Winter weather is unpredictable and can have a large impact on your business. While maintaining business operations is always at the forefront of your mind, it is important to consider employee safety as well. You should have policies and procedures in place before bad weather hits so that your company and employees are as prepared as possible.
Driving on Company Time
A major concern regarding winter weather is employees who drive a company car or vehicle as part of their workday. All vehicles should be given a safety check by a mechanic before the bad weather hits, and they should also be equipped with emergency materials such as a snow scraper, blanket, first aid kit and flashlight.
In order to protect your company against liability, any employees who may drive in bad weather on company time should be trained in safe, cautious driving techniques and what to do in case of an accident. Also consider employees who drive as part of their commute—it may be wise to educate them in cautious winter driving techniques to ensure their safety while driving to and from work.
Pay issues arise when weather forces your business to close for any length of time or prevents employees from making it to work even if your business remains open. For non-exempt (typically hourly) employees, you are only required to pay them for the hours they actually work. Thus, if your business opens late, closes early, closes for an entire day or if they cannot come in, you are not required to pay them for any time missed.
If an exempt (typically salaried) employee works any part of the day, you must pay them for a full day. Similarly, if the business is closed for a day or more but less than a full week, you need to pay exempt employees their normal salary if they worked any part of that week. You do not need to pay employees if business is closed for a full week. This applies whether your company uses a five-day or seven-day workweek. You may, however, require that they use available paid time off or vacation time, if available. If your business remains open but an exempt employee cannot come in due to weather conditions, this is a personal reason, and you do not need to pay them.

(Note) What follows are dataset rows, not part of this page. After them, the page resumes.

First-principles data

| Formula | Symmetry | System | Method | Remark | Result |
|---|---|---|---|---|---|
| Ag₂CuSn | Pm, No. 6 | +1.2% [010] uniaxial strain | DFT-PBE | - | maximum distance from Ag to its first-shell neighbors 3.148 Å; average transverse strain -0.496 % |
| PdAg₂ | Immm, No. 71 | under an applied pressure of 9 GPa | DFT-PBE | - | maximum distance from Ag to its first-shell neighbors 2.837 Å; relative volume change -6.397 % |
| MoAg | Cmmm, No. 65 | biaxially strained by -1.2% in the (010) plane | DFT-PBEsol | - | maximum distance from Ag to its first-shell neighbors 2.938 Å; strain along the (010) plane normal 1.786 % |
| Pt₅AgCu₃Al₃ | P2/m, No. 10 | biaxially strained by -1% in the (100) plane | DFT-PBEsol | - | maximum distance from Ag to its first-shell neighbors 2.806 Å; strain along the (100) plane normal 0.949 % |
| Ag₇CuNi₄Sn₄ | Pm, No. 6 | biaxially strained by -1% in the (010) plane | DFT-PBE | - | maximum distance from Ag to its first-shell neighbors 3.131 Å; strain along the (010) plane normal 1.029 % |
| silver copper sulfide | Cmcm, No. 63 | biaxially strained by -1.2% in the (010) plane | DFT-PBE | - | maximum distance from Ag to its first-shell neighbors 2.440 Å; strain along the (010) plane normal 0.995 % |
| W₄Mo₂Ir₃Ag₃ | Pm, No. 6 | biaxially strained by -3% in the (001) plane | DFT-r2SCAN | - | maximum distance from Ag to its first-shell neighbors 2.938 Å; strain along the (001) plane normal 3.296 % |
| AgCuHgI₄ | P222, No. 16 | biaxially strained by -1% in the (001) plane | DFT-PBE | - | maximum distance from Ag to its first-shell neighbors 2.858 Å; strain along the (001) plane normal 1.197 % |
| Mn3Ni2AgP3 | Amm2 | +0.8% biaxial strain in the (001) plane | DFT-PBEsol | - | maximum distance from Ag to its first-shell neighbors 2.801 Å; strain along the (001) plane normal -0.918 % |
| Co₃Ag | Pmmm, No. 47 | biaxially strained by +3% in the (001) plane | DFT-PBEsol | - | maximum distance from Ag to its first-shell neighbors 2.676 Å; strain along the (001) plane normal -2.795 % |
| Ag₅CuSn₂ | Pm, No. 6 | biaxially strained by +2% in the (001) plane | DFT-PBE | - | maximum distance from Ag to its first-shell neighbors 3.130 Å |
| Ag2AuSn | P3m1 | +1.5% biaxial strain in the (0001) plane | DFT-PBEsol | doubtful | maximum distance from Ag to its first-shell neighbors 3.075 Å |
| LiAgGeO₃ | Pmm2, No. 25 | - | DFT-PBE | - | maximum distance from Ag to its first-shell neighbors 2.508 Å |
| Ag₃Cu₃Sn₂ | Amm2, No. 38 | biaxially strained by +0.8% in the (001) plane | DFT-PBEsol | - | maximum distance from Ag to its first-shell neighbors 3.032 Å; strain along the (001) plane normal -1.097 % |
| Pd₂HgAg | C2/m, No. 12 | biaxially strained by +1% in the (010) plane | DFT-PBE | - | maximum distance from Ag to its first-shell neighbors 2.953 Å; strain along the (010) plane normal -1.095 % |
| YAgSTe | Pmm2, No. 25 | biaxially strained by +2% in the (001) plane | DFT-r2SCAN | - | maximum distance from Ag to its first-shell neighbors 2.935 Å; strain along the (001) plane normal -1.846 % |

One option to ease the loss of a business day or any missed productivity is to ask exempt employees to work from home if you are already paying them for the day. You may also consider offering a telecommuting option during inclement weather even if your business remains open so employees can avoid the dangers of driving in the extreme cold or snow.
Employees should be informed of your company policies related to inclement weather—safety, attendance and pay-related. You should have an established communication method to inform your employees of a business closing or delay.
Establish a plan for how you will remove snow and ice and who will do so. Also identify when removal will take place in correspondence with when the snow falls (example: middle of the night snowfall—clean up by 5 a.m.).
Place weather mats at all entrances to the building for a distance of 40 feet. These mats should be placed in both directions to catch snow and water when entering and exiting.
Send out a newsletter, flyer or post a notice on a communal bulletin board asking residents, employees and visitors to report snow and ice-related hazards immediately to the property manager.
Consider hiring a snow removal contractor. Investigate the quality of their work, timeliness of work during a storm, equipment adequacy, experience, references and the ability to work with your property’s unique needs.
Report snow and ice removal activities on a snow and ice removal log as soon as the tasks are complete (see attached log). The log will assist you in defending against injury and property claims. They are also handy for maintaining a standard procedure if you have multiple properties. Use the same log for your own staff members and hired outside contractors.
If an Incident Occurs:
Photograph the incident scene with a digital camera. Capture the exact area where the accident occurred (step, concrete slab, etc.) and the areas leading up to the spot of the accident. Take close-up photographs (within a one- to three-foot range) as well as distance shots to capture the entire scene.
When bad weather is coming, address all your policies again, remind employees of communication channels to address attendance and plan for the worst potential outcome to ensure your company is prepared for the weather.